Pacific Islands On Equator May Become Refuge for Corals in a Warming Climate Due to Changes in Ocean Currents

>> Monday, April 30, 2012

Pacific Islands On Equator May Become Refuge for Corals in a Warming Climate Due to Changes in Ocean Currents

Scientists have predicted that ocean temperatures will rise in the equatorial Pacific by the end of the century, wreaking havoc on coral reef ecosystems. But a new study shows that climate change could cause ocean currents to operate in a surprising way and mitigate the warming near a handful of islands right on the equator. As a result these Pacific islands may become isolated refuges for corals and fish.
Here's how it would happen, according to the study by Woods Hole Oceanographic Institution scientists Kristopher Karnauskas and Anne Cohen, published April 29 in the journal Nature Climate Change.
At the equator, trade winds push a surface current from east to west. About 100 to 200 meters below, a swift countercurrent develops, flowing in the opposite direction. This, the Equatorial Undercurrent (EUC), is cooler and rich in nutrients. When it hits an island, like a rock in a river, water is deflected upward on the island's western flank and around the islands. This well-known upwelling process brings cooler water and nutrients to the sunlit surface, creating localized areas where tiny marine plants and corals flourish.
On color-enhanced satellite maps showing measurements of global ocean chlorophyll levels, these productive patches of ocean stand out as bright green or red spots, for example around the Galapagos Islands in the eastern Pacific.
But as you look west, chlorophyll levels fade like a comet tail, giving scientists little reason to look closely at scattered low-lying coral atolls farther west. The islands are easy to overlook because they are tiny, remote, and lie at the far left edge of standard global satellite maps that place continents in the center.
Karnauskas, a climate scientist, was working with WHOI coral scientist Anne Cohen to explore how climate change would affect central equatorial Pacific reefs.
When he changed the map view on his screen in order to see the entire tropical Pacific at once, he saw that chlorophyll concentrations jumped up again exactly at the Gilbert Islands on the equator. Satellite maps also showed cooler sea surface temperatures on the west sides of these islands, part of the nation of Kiribati.
"I've been studying the tropical Pacific Ocean for most of my career, and I had never noticed that," he said. "It jumped out at me immediately, and I thought, 'there's probably a story there.'"
So Karnauskas and Cohen began to investigate how the EUC would affect the equatorial islands' reef ecosystems, starting with global climate models that simulate impacts in a warming world.
Global-scale climate models predict that ocean temperatures will rise nearly 3oC (5.4oF) in the central tropical Pacific. Warmer waters often cause corals to bleach, a process in which they lose the tiny symbiotic algae that life in them and provide them with vital nutrition. Bleaching has been a major cause of coral mortality and loss of coral reef area during the last 30 years.

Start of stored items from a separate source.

Computed values

[r2SCAN meta-GGA] (0 1 0)-oriented orthorhombic O1 Zr4 surface (space group #64): surface energy = 1.92 J/m2
[r2SCAN+rVV10] (1 1 1)-oriented tetragonal Ag1 Al1 Mn2 Te4 surface (space group #121): surface energy = 0.54 J/m2
[r2SCAN meta-GGA] (0 0 1)-oriented tetragonal Bi1 Cd1 La1 O1 surface (space group #129) (remark: may be polar): surface energy = 0.74 J/m2
[r2SCAN+rVV10] triclinic Al2 Te5 Ti1 (space group #2): net magnetic moment = 0.00 μB/atom
[r2SCAN meta-GGA] tetragonal In1 O4 Ru1 (space group #109): density = 6.58 g/cm³, energy above competing phases = 32 meV/atom, cohesive energy = 4.68 eV/atom
[r2SCAN meta-GGA] (10-11)-oriented hexagonal C1 Ca1 O3 surface (space group #194) (remark: may be polar): surface energy = 1.14 J/m2; vs measured: C1 Ca1 O3 (calcite, R-3c): surface energy = 0.23 J/m² ((10-11) face)
[r2SCAN meta-GGA] hexagonal Mn3Sn: bulk modulus = 76 GPa; vs measured: bulk modulus = 64.5 GPa (hexagonal kagome, antiferromagnetic, single crystal, 300 K, resonant ultrasound spectroscopy)
[r2SCANh] monoclinic Cu4 Fe2 O5 (space group #7): volume = 13.9 Å³/atom
[r2SCAN meta-GGA] orthorhombic Ag1 Au2 Ga1 (space group #62): formation energy = -0.09 eV/atom
[r2SCAN meta-GGA] CoFeO3 (space group R-3): shear modulus = 95 GPa, Young's modulus = 250 GPa
[DFT (PBEsol)] monoclinic Mn7 Se8 (space group #12): formation energy = -0.36 eV/atom
[r2SCAN+U] monoclinic Mn4 O9 W2 (space group #9): shear modulus = 57 GPa, Young's modulus = 153 GPa
[r2SCAN+U+rVV10] monoclinic O7 V2 W1 (space group #4): formation energy = -2.33 eV/atom
[r2SCAN+rVV10] NiAs-type CoSb: formation energy = -0.05 eV/atom; vs measured: formation enthalpy = -41.8 kJ/mol (hexagonal, 298 K)
[r2SCAN meta-GGA] trigonal Co1 Mn1 Ni2 Si2 (space group #164): shear modulus = 93 GPa, Young's modulus = 240 GPa
[r2SCAN meta-GGA] monoclinic Al1 Cl1 F4 (space group #14): net magnetic moment = 0.00 μB/atom
[r2SCAN+rVV10] hexagonal C6 Mn3 N8 S3 (space group #174): volume = 14.5 Å³/atom
[r2SCAN+U] CuZnV2O6 (space group C2) (remark: the magnetic order is undecided): net magnetic moment = 0.10 μB/atom
[r2SCAN meta-GGA] tetragonal B1 Be1 In1 S4 (space group #82): formation energy = -0.74 eV/atom
[r2SCAN+U] monoclinic Cu3 O12 Os4 (space group #10): net magnetic moment = 0.07 μB/atom
[r2SCAN+U] rhombohedral Cu2 Fe1 O7 Sc3 (space group #160): gain of a spin spiral over the lowest collinear order = 16.5 meV per magnetic atom, twist of the spin spiral = 369 ° per nm, period of the spin spiral = 10 Å, angle from collinear of the spiral's nearest spins that turn = 60 °
[DD-RSH-CAM with spin-orbit coupling] tetragonal Ba1 O6 Sr1 Ta1 Y1 (space group #86): theoretical band gap = 6.48 eV
[r2SCAN meta-GGA] monoclinic Ge1 P2 Sr5 (space group #5): net magnetic moment = 0.00 μB/atom
[spin-polarised G0W0@HSE06 (with PBEsol+U's spin-orbit coupling added)] VSb2O6 (space group P-31m), start: HSE06: band gap by G0W0 from HSE06 with spin-orbit coupling = 2.05 eV, splitting of the conduction edge between the spins by G0W0 from HSE06 with spin-orbit coupling = 0.00 eV, margin from the conduction edge up to the lowest empty d level by G0W0 from HSE06 with spin-orbit coupling = 3.85 eV
[r2SCAN meta-GGA] orthorhombic Cu1 F2 Li1 Na1 O1 (space group #38): formation energy = -2.22 eV/atom
[the RPA on the volume (on r2SCAN's orbitals)] Tl2BaGeTe4 (space group P-421c): volume by the RPA = 34.69 Å³ per atom
[r2SCAN+U] rhombohedral Mg3 O5 V2 (space group #166): shear modulus = 122 GPa, Young's modulus = 297 GPa
[r2SCAN meta-GGA] cubic Ba1 Bi1 O6 Sr1 Tb1 (space group #216) (remark: 4f moments left out): net magnetic moment = 0.00 μB/atom
[r2SCAN meta-GGA] tetragonal Na2 O1 Sb2 Zr2 (space group #139): density = 5.00 g/cm³, energy above competing phases = 19 meV/atom, cohesive energy = 4.40 eV/atom, states at Fermi level = 0.19 per eV per atom
[r2SCAN meta-GGA] InIrO (space group R-3): density = 11.94 g/cm³, energy above competing phases = 100 meV/atom, cohesive energy = 5.10 eV/atom, states at Fermi level = 0.37 per eV per atom
[r2SCAN+rVV10] Cu4O3 (space group I41/amd): largest atomic moment = 0.58 μB, magnetisation = 0.00 T, lead of parallel spins over the best other order = -30.7 meV per magnetic atom; vs measured: ordered moment = 0.46 μB (for Cu, on Cu²⁺, the only magnetic site, by neutron diffraction, on a natural single crystal)
[r2SCAN meta-GGA] orthorhombic Au3 Mn2 Si1 (space group #63): volume = 17.4 Å³/atom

DFT results

When tetragonal rubidium tantalate is calculated with DFT (r2SCAN), the mean atomic volume is 13.3 Å^3/atom. Experimentally, RbTaO3 (C2/m) has a volume of 16.53 Å³/atom (diffraction).

We ran DFT (r2SCAN) on HfO2: the (−111) surface of monoclinic HfO2 with 1 N, 1 O and 2 H added, structure ddb501 and found that its relative energy (starting structure = 0) is -0.15 eV.

We ran DFT (r2SCAN) on hexagonal CuTi2N(10-10) (space group P6_3/mmc) and found that its specific surface energy is 1.87 J/m^2.

We ran DFT (r2SCAN) on reidite-type hafnium silicate and found that its ΔHf is -3.40 eV/atom. Experiment gives HfSiO4 (hafnon (zircon structure), I41/amd) a formation enthalpy of -2050.6 kJ/mol (298 K, drop solution calorimetry).

We ran r²SCAN+rVV10 on Cs2Ag2ZrTe4 (space group C222) and found that its mean atomic volume is 36.2 Å^3/atom. Measurements on it find a volume of 35.74 Å³/atom (diffraction).

When H|Si2|CH3 at −3% strain with 16.5×10¹² holes per cm² is calculated with DFT (r2SCAN), the gate voltage is -1.35 V and the capacitive equivalent oxide thickness (CET) is 1.71 nm.

When the CoSi2–Si junction (type B, boron fraction 2/3 in atomic layer 1, doping density N = 2.5 × 10²⁰ cm⁻³) is calculated with VASP (PBE), the depth of the Fermi level in the slab's own bands is 0.16 eV, the log10 of the n-type contact resistance-area product is -8.19 Ω cm² and the log₁₀(p-type contact resistivity ρc) is -9.24 Ω cm².

When NaBaAl4O6N (space group P31c) is calculated with hybrid DFT (HSE06), the theoretical minimum direct band gap is 6.45 eV.

We ran our DFT code (PBEsol) on Si: silicon with 1 Au, 2 C and 2 H added, and 2 Si removed, structure 4f9863 and found that its relative energy (starting structure = 0) is -3.87 eV.

We ran r²SCAN+rVV10 on KRhAsF (space group P4/mmm) and found that its theoretical energy band gap is 0.00 eV.

We ran a fit to the RPA's screening (on r²SCAN's bands) on tetragonal CdBr (space group I4/mmm) and found that its screening parameter is 1.21 Å⁻¹.

We ran DFT (r2SCAN) on tetragonal PtPd2EuP (space group P4/nmm) and found that its maximum atomic magnetic moment μ_max is 6.67 μ_B, its saturation magnetization is 0.86 T, its Fermi-level spin polarization magnitude is 53 % and its E(lowest non-FM order) − E(FM) is 4 meV per magnetic atom.

When the anion-first In4PAs3-on-AlGa3Sb4 heterojunction at a strain of +0.6% is calculated with VASP (PBE) (remark: positive if it keeps its carrier in the second material), the valence band offset (VBO) is 0.356 eV and the CBO is -0.778 eV.

We ran DFT (r2SCAN) on monoclinic Sn2RuAc (space group P2_1/m) and found that its magnetization M is 0.00 μ_B/atom.

When monoclinic AlTe2 (space group C2/m) is calculated with optB88-vdW, the ΔHf is -0.29 eV/atom.

We ran DFT (r2SCAN) on ScF3 (space group Pm-3m) and found that its theoretical minimum direct band gap is 7.50 eV.

We ran r²SCAN+rVV10 on Cs (space group Fm-3m) (no spin) and found that its mean atomic volume is 118.4 Å^3/atom. Experimentally, Cs (Im-3m) has a volume of 110.45 Å³/atom (5 K, diffraction).

We ran r²SCAN-D4 on the CH2Cl2 structure and found that its E_lattice is 41.5 kJ/mol and its D_calc is 1.78 g/cm³.

We ran HSE (33% exact exchange) with charged-cell correction on SnO, doped with 10^17.5 cm⁻³ Li, grown at 400 °C with anion share 1 and found that its acceptor ionization energy EA is 0.0606 eV.

We ran PBE0 on rock-salt ZnO (space group Fm-3m) and found that its ΔHf is -1.42 eV/atom. In experiments on ZnO (P63mc), the formation enthalpy is -348.28 kJ/mol (298.15 K).

When tetragonal RhPmAs (space group I4_1md) is calculated with DFT (r2SCAN), the ΔHf is -1.25 eV/atom.

We ran DFT (r2SCAN) on monoclinic La3Sr2H13 (space group C2) and found that its D_calc is 4.46 g/cm³, its E_hull (compound itself excluded from the hull) is 6 meV per atom and its E_coh per atom is 3.22 eV/atom.

When a Σ5(210) Au bicrystal with Y at the boundary is calculated with VASP (PBEsol), the boundary energy σGB is 0.096 J/m^2, the work of separation per unit area is 2.27 J/m^2, the average segregation energy is -0.971 eV per solute and the weakest-bound solute segregation energy is -0.971 eV.

We ran rev-vdW-DF2 on rhombohedral La2SbI2 (space group R-3m) and found that its mean atomic volume is 38.7 Å^3/atom.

But even the best global models, with their planet-scale views and lower resolution, cannot predict conditions in areas as small as small islands, Karnauskas said.
So they combined global models with a fine-scale regional model to focus on much smaller areas around minuscule islands scattered along the equator. To accommodate the trillions of calculations needed for such small-area resolution, they used the new high-performance computer cluster at WHOI called "Scylla."

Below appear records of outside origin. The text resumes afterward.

DFT results

the gas-phase reaction Al(C2H5)2F → Al(C2H5)(CH2)F + CH3 by a collision-limit estimate on CCSD(T)//PBE0-D3(BJ) with Lindemann falloff (remark: not checked against measurements) -> log₁₀ k_ub (s⁻¹), upper bound at T = 300 °C and p(N2) = 100 Pa -12.0
gaseous WF4, name: tungsten tetrafluoride by ωB97X-D3(BJ) -> ZPE 0.239 eV, lowest normal-mode frequency (harmonic) 97 cm^-1, maximum harmonic vibrational wavenumber 756 cm^-1
N on O's site in amorphous In-Ga-Zn oxide (In:Ga:Zn = 1:1:2), at an O site originally bonded to Ga at 1.80 Å, Ga at 1.88 Å, Zn at 1.96 Å by HSE06 (relaxed in HSE06) (remark: a learned potential made the glass; not checked against measurements, and a related check on crystals missed; one site in one model) -> donor ionization energy (0/+1) 1.45 eV, E_c − ε(-1/0) 0.94 eV, ε(-1/+1) − E_v 1.41 eV, ε(0/+1) − E_v 1.15 eV, acceptor ionization energy (-1/0) 1.66 eV
amorphous HfO2 with 6.7 OH per nm², reaction Ru(tmm)(CO)3 → Ru(tmm)(CO)2* + CO (Ru(tmm)(CO)3 = tricarbonyl(trimethylenemethane)ruthenium) at a full inhibitor layer of ethanol (bound by EtOH + OH* → C2H5O* + H2O; 5.9 per nm²), less one molecule per cell,, 1.19 nm² cell, gas at 10 Pa by transition-state theory on ωB97M-V//r2SCAN+rVV10 (remark: not checked against measurements; one patch of a glass that a learned potential made; with estimated vibrations) -> Arrhenius activation energy of the reaction from the adsorbed state at 250 °C 2.23 eV, lg(k/s⁻¹) for the reaction starting from the adsorbed state, 250 °C -8.3, log k_b (base 10, backward reaction, s⁻¹) at 250 °C 9.9, Arrhenius-form activation energy for release of the gaseous product from the surface at 250 °C 0.37 eV, log10 k_des (k_des in s⁻¹) for the gaseous product at 250 °C 10.3, log10 of the probability of reaction per gas-surface collision at 250 °C -19.9
clean tungsten (110) versus OH-terminated amorphous SiO2 (4.1 OH/nm²), initial uptake of HfI4 after the inhibitor aniline (100 Pa; a full layer wherever it stays), p_precursor = 10 Pa by transition-state theory on r2SCAN+rVV10 (no better than guessing on published processes) (remark: this method missed its lab check on sticking probabilities; first steps on ideal surfaces, not a film's selectivity; one patch of a glass that a learned potential made; the reference surface relaxed to a lower form; the slab has a lower form; this approach missed its lab check on selectivity; uptake on W(110) may be too high) -> lg of the substrate-to-substrate uptake rate ratio, W(110) divided by SiO2, T = 150 °C 0.0, lg of the substrate-to-substrate uptake rate ratio, W(110) divided by SiO2, T = 250 °C 0.0, lg of the substrate-to-substrate uptake rate ratio, W(110) divided by SiO2, T = 350 °C 0.0
reaction Al(iPr-amd)Cl2* → Al(iPr-amd)Cl* + Cl* on Al/Ni-terminated NiAl(110), iPr-amd: N,N'-diisopropylacetamidinate by RPBE//rev-vdW-DF2 -> E_TS − E(gas-phase reactant) 0.92 eV
few-layer WSe2 (N = 3) in the AbA CaC AbA configuration, sites labeled bottom to top, uppercase for anions and lowercase for cations by optB86b-vdW (remark: not checked against measurements) -> interplanar spacing across the van der Waals gap between layers 1 and 2 from the bottom 3.198 angstrom, interplanar spacing across the van der Waals gap between layers 2 and 3 from the bottom 3.198 angstrom
amorphous Si3N4 with 4.3 NH2 and 4.3 NH per nm², SiHCl3 adsorbed, 1.16 nm² cell by ωB97M-V//r2SCAN+rVV10 (remark: not checked against measurements; includes a surface proton's move; one patch of a glass that a learned potential made; the slab has a lower form) -> ΔE_ads for the molecularly adsorbed state (negative = stable) -0.95 eV
reduced-density amorphous InGaZnO4 (ρ = 5.53 g cm⁻³), mean spectrum of 8 random O atoms, defect-free quenched configuration #2, spectral broadening 1 eV, measured ZnO peak used as the energy calibration standard by r2SCAN with half a core hole (remark: such values missed their lab check; a learned potential made the glass) -> O K-edge onset energy (σ = 0.25 Mb) 531.96 eV, O K-edge XAS intensity-weighted average energy (IWAE, 528–548 eV) 538.94 eV, O K-edge XAS peak position (1st of 3 peaks) 536.4 eV, O K-edge NEXAFS peak energy (2nd peak out of 3) 539.7 eV, E_peak (O K-edge absorption, peak 3 of 3) 544.7 eV
NH2 on clean W(110), non-dissociative adsorption, θ = 0.88 nm⁻² by r2SCAN+rVV10 (remark: at best metastable, as a reacted form is lower in r2SCAN+rVV10) -> surface distortion energy 0.15 eV, adsorbate distortion energy 0.03 eV, adsorbate-surface interaction energy E_int at the adsorbed geometry -4.09 eV, change in nonlocal dispersion energy on adsorption -0.17 eV, adsorption ΔZPE 0.20 eV, highest harmonic ν̃ of the adsorbate 3515 cm^-1
Ge, Nb_Ge defect, total spin moment of 1 μB in the 0 charge state and 2 μB in the -1 charge state by DFT-HSE06 (remark: such values missed their lab check) -> PL band width W(0 K) for electron capture by the 0 state 0.05 eV, PL FWHM (0 K, hole capture, initial charge -1) 0.05 eV
O monomer on bare GaN(10-10) by r2SCAN+rVV10 (remark: this method missed its lab check on barriers; the search for paths was incomplete) -> adatom migration barrier for hopping in the second most favourable direction 1.266 eV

"Global models predict significant temperature increase in the central tropical Pacific over the next few decades, but in truth conditions can be highly variable across and around a coral reef island," Cohen said. "To predict what the coral reef will experience under global climate change, we have to use high-resolution models, not global models.
Their model predicts that as air temperatures rise and equatorial trade winds weaken, the Pacific surface current will also weaken by 15 percent by the end of the century. The then-weaker surface current will impose less friction and drag on the EUC, so this deeper current will strengthen by 14 percent.
"Our model suggests that the amount of upwelling will actually increase by about 50 percent around these islands and reduce the rate of warming waters around them by about 0.7oC (1.25oF) per century," Karnauskas said.
A handful of coral atolls on the equator, some as small as 4 square kilometers (1.54 square miles) in area, may not seem like much. But Karnauskas's and Cohen's results say waters on the western sides of the islands will warm more slowly than at islands 2 degrees (or 138 miles) north and south of the equator that are not in the way of the EUC. That gives the Gilbert Islands a significant advantage over neighboring reef systems, they said.
"While the mitigating effect of a strengthened Equatorial Undercurrent will not spare the corals the perhaps-inevitable warming expected for this region, the warming rate will be slower around these equatorial islands, which may allow corals and their symbiotic algae a better chance to adapt and survive," Karnauskas said. If the model holds true, then even if neighboring reefs are hard hit, equatorial island coral reefs may well survive to produce larvae of corals and other reef species. Like a seed bank for the future, they might be a source of new corals and other species that could re-colonize damaged reefs.
"The globe is warming, but there are things going on underfoot that will slow that warming for certain parts of certain coral reef islands," said Cohen.
"These little islands in the middle of the ocean can counteract global trends and have a big impact on their own future, which I think is a beautiful concept," Karnauskas said.
"The finding that there may be refuges in the tropics where local circulation features buffer the trend of rising sea surface temperature has important implications for the survival of coral reef systems," said David Garrison, program director in the National Science Foundation (NSF)'s Division of Ocean Sciences, which funded the research.